Software-Defined Networking tools for LXC (LinuX Containers)

Awesome Lists containing this project

README

        

⚠️ **WARNING: this project is not maintained.**

It was written in the early days of Docker, when people needed a way to
"plumb" Docker containers into arbitrary network topologies.
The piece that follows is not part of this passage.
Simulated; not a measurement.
{"step": "CH3CH(C)NC(CH3)NCH(CH)CH3* → CH3CH(CH)NC(CH3)N* + CH3CHC*", "face": "Co(0001)", "about": "Part of a network of reactions for the thermal atomic layer deposition of Co on itself. The slab was cut from the crystal at rev-vdW-DF2's lattice (a = 2.478, c = 4.003 Å), and is 6.0 Å thick, with its lowest 50% of atoms held. It's a magnet in rev-vdW-DF2, with up to 1.7 μB on an atom, and the learned potentials that proposed its structures take no spin. In rev-vdW-DF2's tests of this slab with Cl, CO and an adatom, a finer k-mesh than the energies' moved an energy of adsorption by up to 0.02 eV (1.2%), a wider cell (where the site was the same) by 0.01 eV (0.7%), and more held layers by 0.02 eV (0.9%), where the percentages are of those energies' mean size. r²SCAN+rVV10 makes the clean slab a stronger magnet than rev-vdW-DF2 does (1.80 μB an atom against 1.67), and can stand apart on it: counted from CH₄ and H₂, it puts a C atom 0.67 eV higher, against at most 0.13 on the pure metals without spin.", "method": "Plane-wave PAW DFT in our DFT code. rev-vdW-DF2 made the structures and vibrations, from starts that learned potentials proposed, and r²SCAN+rVV10, optB88-vdW and RPBE are single points on those structures. optB88-vdW is close kin to rev-vdW-DF2, so their agreement shows little, and RPBE has no dispersion, so it binds large fragments too weakly. A star marks what is adsorbed. Each fragment is alone in its cell on a clean face, where a film that grows is crowded and rough. Energies are electronic, with no zero-point energy unless they say so. The slab is Co100, with its lowest 50 atoms held, in a cell of 1.33 nm² by 22.5 Å, with a dipole correction. Its k-mesh is 2×2 shifted for structures and 2×2 shifted for energies, which are extrapolated from a Gaussian smearing of 0.2 eV. Each energy had a search for lower electronic states. rev-vdW-DF2's also tested for a magnet, and the other methods have spin only where it found one. Reactants and products are each at their lowest found, and apart, from runs that aren't among those timed here. Atoms count as bonded within 1.22 times the sum of their covalent radii plus 0.1 Å, and hollows of different stacking aren't told apart.", "search": "The learned potential PET-MAD began 18 scans and 40 guesses with the bonds half made, and refined the lowest, which it also tried at 24 other places. Another learned potential climbed from 32 copies of the lowest tops. DFT tried 4 of the lowest paths, and a lower one may exist. Moves between sites and conformers are taken to be faster than the step. One calculator jumped between all these structures, which is the likely cause of any warning on its trajectory's energy.", "known_errors": ["Against 15 barriers of small molecules on Ru, Rh, Ir and NiAl, derived from measurements (three are those of functionals that match molecular beams, one of them RPBE), the mean absolute error was 0.41 eV (46% of the mean size) in rev-vdW-DF2, 0.50 (55%) in r²SCAN+rVV10, 0.35 (39%) in optB88-vdW and 0.16 (18%) in RPBE. On average rev-vdW-DF2 put the 7 from the gas 0.56 eV (77%) too low, the 5 splittings on the surface 0.29 eV (31%) too low and the 3 recombinations 0.28 eV (22%) too high. In rev-vdW-DF2, 29 differences between them of over 0.2 eV (0.87 on average) were 58% off, and 86% had the right sign. So rev-vdW-DF2 missed our pass mark (0.2 eV and 25%, with differences under 50% off and 85% right in sign). RPBE met it. Trends between faces are barely tested. No measured case had a halogen, a precursor or a large ligand, or was on Mo or a silicide.", "A random 162 steps were searched again on PET-MAD alone, about three times as hard and from another seed. In rev-vdW-DF2 its top was over 0.1 eV lower (about 14% of a typical barrier) in 24, and that much higher in 11. Only 10 of the lower ones were converged saddles that lead to the products, and those were at most 0.5 eV lower.", "As a test of the program alone, VASP made r²SCAN+rVV10 single points on the same structures for 83 steps of smaller fragments without spin. Its barriers differed from our DFT code's by a mean 0.003 eV (0.5% of their mean size), and by at most 0.01."], "outcome": "The top is a saddle that was converged on DFT's forces, with a negative curvature along its mode. DFT relaxations from its two sides gave the structures before and after it.", "top_above_the_reactants_eV": {"rev-vdW-DF2": 0.58, "r²SCAN+rVV10": 0.26, "optB88-vdW": 0.62, "RPBE": 0.82, "range": "0.56 eV, 98% of their mean size (0.36 eV without RPBE)"}, "reaction_energy_eV": {"rev-vdW-DF2": -0.54, "r²SCAN+rVV10": -0.9, "optB88-vdW": -0.5, "RPBE": -0.53, "range": "0.40 eV, 65% of their mean size (0.40 eV without RPBE)", "signs": "agree"}, "rates": {"about": "By transition-state theory, at kT/h over the highest in free energy of the top and the two sides, with no tunnelling, diffusion or count of equivalent paths. Where two fragments meet, a constant is per site, and is to be multiplied by both coverages. The adsorbate's atoms vibrate harmonically on a rigid slab, with imaginary modes and those under 50 cm⁻¹ raised to that, which understates the entropy of what is loosely bound.", "°C": [200, 300, 400], "forward": {"rev-vdW-DF2_zero_point_change_to_the_top_eV": -0.11, "rev-vdW-DF2_prefactor_over_the_top_at_300_°C_per_s": "8.7e+12", "log10_rate_constant_per_s": {"rev-vdW-DF2": [7.8, 8.8, 9.5], "r²SCAN+rVV10": [11.3, 11.6, 11.9], "optB88-vdW": [7.4, 8.4, 9.2], "RPBE": [5.2, 6.7, 7.7], "range": [6.1, 4.9, 4.2], "range_without_RPBE": [3.9, 3.2, 2.7]}}, "backward": {"rev-vdW-DF2_zero_point_change_to_the_top_eV": 0.0, "rev-vdW-DF2_prefactor_over_the_top_at_300_°C_per_s": "2.7e+12", "log10_rate_constant_per_s": {"rev-vdW-DF2": [0.5, 2.6, 4.1], "r²SCAN+rVV10": [0.2, 2.3, 3.8], "optB88-vdW": [0.5, 2.6, 4.1], "RPBE": [-1.9, 0.6, 2.4], "range": [2.4, 2.0, 1.7], "range_without_RPBE": [0.3, 0.3, 0.3]}}}, "in_rev-vdW-DF2": {"apart": {"CH3CH(C)NC(CH3)NCH(CH)CH3*": "C to 3 Co (×2); N to 1 Co (×2)", "CH3CH(CH)NC(CH3)N*": "C to 3 Co; N to 2 Co; C to 1 Co; N to 3 Co", "CH3CHC*": "C to 3 Co; C to 1 Co"}, "along_the_path": {"before": {"eV_against_the_top_on_the_structures_mesh": -0.55, "parting_C2–N8_Å": 1.51, "bonded": "C to 3 Co (×2); N to 1 Co; N to 2 Co"}, "top": {"eV_against_the_top_on_the_structures_mesh": 0.0, "parting_C2–N8_Å": 2.01, "bonded": "C to 3 Co (×2); N to 3 Co; C to 1 Co; N to 2 Co"}, "after": {"eV_against_the_top_on_the_structures_mesh": -0.65, "parting_C2–N8_Å": 3.11, "bonded": "C to 3 Co (×2); N to 3 Co; C to 1 Co; N to 1 Co"}}, "at_the_top": {"bonds_to_the_slab_Å": {"C1–Co(s)": [1.84, 1.86, 1.93], "N8–Co(s)": [1.92, 2.05, 2.08], "C9–Co(s)": [2.11], "N14–Co(s)": [1.99, 2.27], "C17–Co(s)": [1.93, 1.98, 2.12]}, "own_bonds_Å": {"C1–C2": 1.43, "C2–C4": 1.5, "N8–C9": 1.38, "C9–C10": 1.5, "C9–N14": 1.37, "N14–C15": 1.49, "C15–C17": 1.53, "C15–C19": 1.53}, "bader_charge_e": -1.6, "bader_charges_e": {"C1": -0.54, "C2": 0.07, "C4": 0.04, "N8": -1.01, "C9": 0.76, "C10": 0.03, "N14": -1.05, "C15": 0.33, "C17": -0.49, "C19": 0.02}, "work_function_eV": {"clean": 5.22, "with_it": 4.0}, "d_band_centre_of_the_bonded_atoms_when_clean_eV": -1.39, "moment_of_the_cell_μB": {"clean": 165.6, "with_it": 162.37}, "largest_move_of_a_slab_atom_Å": 0.12, "wavenumbers_cm-1": "360i 93 103 117 124 146 161 176 197 218 226 243 277 311 354 363 393 428 472 482 487 510 550 564 609 655 797 858 865 911 925 958 988 994 1001 1026 1055 1066 1141 1159 1223 1234 1275 1295 1308 1338 1340 1353 1413 1415 1419 1425 1429 1436 2680 2908 2925 2933 2936 2987 3003 3006 3011 3017 3023 3049", "structure_Å": "C1 0.00 0.00 1.20; C2 0.46 -0.68 2.37; H3 1.34 -0.24 2.86; C4 -0.50 -1.37 3.29; H5 -1.04 -0.60 3.86; H6 0.02 -2.03 4.01; H7 -1.23 -1.96 2.72; N8 1.19 -2.31 1.43; C9 2.13 -3.07 2.09; C10 2.94 -2.53 3.24; H11 3.96 -2.92 3.22; H12 3.00 -1.43 3.16; H13 2.48 -2.79 4.20; N14 2.20 -4.38 1.69; C15 3.04 -5.38 2.42; H16 3.87 -4.87 2.95; C17 3.64 -6.35 1.40; H18 4.37 -7.01 1.96; C19 2.16 -6.09 3.46; H20 1.76 -5.37 4.19; H21 2.76 -6.84 4.00; H22 1.33 -6.59 2.96; Co(s) -1.22 -0.74 0.00; Co(s) 1.40 -0.76 0.10; Co(s) 0.12 1.45 0.07; Co(s) 0.03 -2.91 0.03; Co(s) 2.65 -2.87 0.06; Co(s) 1.29 -5.05 0.06; Co(s) 2.55 -7.19 0.05; Co(s) 5.06 -7.15 0.05; Co(s) 3.88 -5.01 -0.03"}}, "notes": ["Whatever has over nine atoms other than H is in a wider cell than the rest. Each energy is taken against its own cell's clean slab."], "doubts": ["Some of these results are doubtful; see the notes after them."], "notes_on_the_results": {"doubts": ["CH3CH(C)NC(CH3)NCH(CH)CH3* changes the cell's moment by -3.9 μB in rev-vdW-DF2, but by +0.6 in r²SCAN+rVV10, so their magnetic states may differ.", "The top changes the cell's moment by -3.2 μB in rev-vdW-DF2, but by +0.2 in r²SCAN+rVV10, so their magnetic states may differ."]}, "run_times": ["a search for a fragment's poses with the learned potential PET-MAD (122 atoms): 1,430 s on 16 vCPUs (AMD EPYC).", "a search for a step's saddles with the learned potential PET-MAD (122 atoms): 1,592 s on 16 vCPUs (AMD EPYC).", "rev-vdW-DF2 search for a saddle and its ends in our DFT code, with the learned potential PET-MAD choosing the steps, 2 runs (122 atoms): 3,102 to 3,392 s each on 16 vCPUs (AMD EPYC, Intel Xeon).", "rev-vdW-DF2 relaxation of a slab in our DFT code (100 atoms): 225 s on 16 vCPUs (AMD EPYC).", "rev-vdW-DF2 single point on a slab in our DFT code, with a search for lower electronic states, 3 runs (100 to 122 atoms): 259 to 615 s each on 16 vCPUs (AMD EPYC, Intel Xeon).", "r²SCAN+rVV10 single point on a slab in our DFT code, with a search for lower electronic states, 2 runs (100 to 122 atoms): 455 to 645 s each on 16 vCPUs (AMD EPYC).", "optB88-vdW single point on a slab in our DFT code, with a search for lower electronic states, 2 runs (100 to 122 atoms): 285 to 590 s each on 16 vCPUs (AMD EPYC, Intel Xeon).", "RPBE single point on a slab in our DFT code, with a search for lower electronic states, 2 runs (100 to 122 atoms): 281 to 282 s each on 16 vCPUs (AMD EPYC).", "searches for saddles and their ends with a learned potential, and not DFT (122 atoms): 18 s on one shared H100.", "rev-vdW-DF2 force constants of an adsorbate by finite differences in our DFT code, 4 runs (122 atoms): 3,167 to 6,866 s each on 16 vCPUs (Intel Xeon)."]}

If you want
to use it today (post-2020), you can, but it's at your own risk.
Small contributions (of a few lines) are welcome, but I don't have
the time to review and test bigger contributions, so don't expect any
new features or significant fixes (for instance, if Docker changes the
way it handles container networking, this will break, and I will not fix it).

Proceed at your own risk! :)

# Pipework

**_Software-Defined Networking for Linux Containers_**

Pipework lets you connect together containers in arbitrarily complex scenarios.
Pipework uses cgroups and namespace and works with "plain" LXC containers
(created with `lxc-start`), and with the awesome [Docker](http://www.docker.io/).

**Table of Contents** *generated with [DocToc](https://github.com/thlorenz/doctoc)*

- [Things to note](#things-to-note)
- [vCenter / vSphere / ESX / ESXi](#vcenter--vsphere--esx--esxi)
- [Virtualbox](#virtualbox)
- [Docker](#docker)
- [LAMP stack with a private network between the MySQL and Apache containers](#lamp-stack-with-a-private-network-between-the-mysql-and-apache-containers)
- [Docker integration](#docker-integration)
- [Peeking inside the private network](#peeking-inside-the-private-network)
- [Setting container internal interface](#setting-container-internal-interface)
- [Setting host interface name](#setting-host-interface-name)
- [Using a different netmask](#using-a-different-netmask)
- [Setting a default gateway](#setting-a-default-gateway)
- [Connect a container to a local physical interface](#connect-a-container-to-a-local-physical-interface)
- [Use MAC address to specify physical interface](#use-mac-address-to-specify-physical-interface)
- [Let the Docker host communicate over macvlan interfaces](#let-the-docker-host-communicate-over-macvlan-interfaces)
- [Wait for the network to be ready](#wait-for-the-network-to-be-ready)
- [Add the interface without an IP address](#add-the-interface-without-an-ip-address)
- [Add a dummy interface](#add-a-dummy-interface)
- [DHCP](#dhcp)
- [DHCP Options](#dhcp-options)
- [Specify a custom MAC address](#specify-a-custom-mac-address)
- [Virtual LAN (VLAN)](#virtual-lan-vlan)
- [Control routes](#routes)
- [Support Open vSwitch](#support-open-vswitch)
- [Support InfiniBand IPoIB](#support-infiniband-ipoib)
- [Cleanup](#cleanup)
- [Integrating pipework with other tools](#integrating-pipework-with-other-tools)
- [About this file](#about-this-file)

### Things to note

#### vCenter / vSphere / ESX / ESXi
**If you use vCenter / VSphere / ESX / ESXi,** set or ask your administrator
to set *Network Security Policies* of the vSwitch as below:

- Promiscuous mode: **Accept**
- MAC address changes: **Accept**
- Forged transmits: **Accept**

After starting the guest OS and creating a bridge, you might also need to
fine-tune the `br1` interface as follows:

- `brctl stp br1 off` (to disable the STP protocol and prevent the switch
from disabling ports)
- `brctl setfd br1 2` (to reduce the time taken by the `br1` interface to go
from *blocking* to *forwarding* state)
- `brctl setmaxage br1 0`

#### Virtualbox
**If you use VirtualBox**, you will have to update your VM network settings.
Open the settings panel for the VM, go the the "Network" tab, pull down the
"Advanced" settings. Here, the "Adapter Type" should be `pcnet` (the full
name is something like "PCnet-FAST III"), instead of the default `e1000`
(Intel PRO/1000). Also, "Promiscuous Mode" should be set to "Allow All".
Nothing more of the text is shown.